No joke: Red Hat is offering access to the full array of RHEL development tools for nothing more than an email address sign-up

As in beer: Red Hat offers RHEL free to developers
Stephen Lawson/IDG

Red Hat's success as an open source company -- to the tune of $2 billion in revenue -- has apparently empowered the enterprise Linux vendor to try a wholly unprecedented move: Give away Red Hat Enterprise Linux, its flagship product, to any developer who asks nicely for it.

With nothing more than an email and one or two other pieces of contact information, a prospective developer will be able to sign up with Red Hat to receive a full RHEL subscription -- albeit without technical support and not for use in production.

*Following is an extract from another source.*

The ML-estimated energy of formation of MgP2 at room temperature is -0.57 eV/atom.

The ML-estimated energy of formation of Co2SnAl at room temperature is -0.31 eV/atom.

The ML-estimated energy of formation of AlNiF5 at room temperature is -3.21 eV/atom.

A fitted model's guesses for known or invented materials (not calculations)

With ML-r2SCAN meta-GGA, we obtain for InLiPb2Se4 in C2/m, no. 12 an εs of 69.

Developer subscriptions include access to RHEL, as well as development tools available via the Red Hat Software Collections and Red Hat Developer Toolset.

You want it? Ask for it

Ray Ploski, director of developer strategy for Red Hat, stated in a phone conversation that the company's biggest reasons for introducing the new program were twofold. One, it consolidated all the existing Red Hat developer programs under a single roof. Two, it allowed Red Hat to "get ahead of potential problems with how developers use our technology and processes."

"The more our customers embrace technologies like continuous integration or containers," Ploski said, "the more important it is that we allow developers to start their projects in the same places where they're going to deploy them."

As an example, he noted developers who want to deploy on RHEL will prefer developing on RHEL rather than CentOS, the community edition of RHEL built from the same sources but maintained by a separate team. This would help avoid friction between the development and deployment processes.

Ploski also stressed that the revamped developer program is meant to be as open-ended, and anyone can sign up: "You don't even have to be a RHEL customer."

But you get what you pay for

Ploski's mention of CentOS hints at Red Hat's hunch that it's in no danger of losing significant revenue to the developer program.

Even as CentOS and Red Hat have grown closer over the years, CentOS has maintained its distinction as an easy substitute for RHEL in environments where people don't necessarily need paid support. Those who want to run RHEL in a production environment but don't want paid support can still turn to CentOS, since the free/dev edition of RHEL can't be used in that scenario. (CentOS images are commonly available without charge in cloud computing environments.)

In Ploski's view, Red Hat's paid support is easily justified for those who need it. "The benefits that we offer through subscriptions stand on their own when you deploy into production," he said.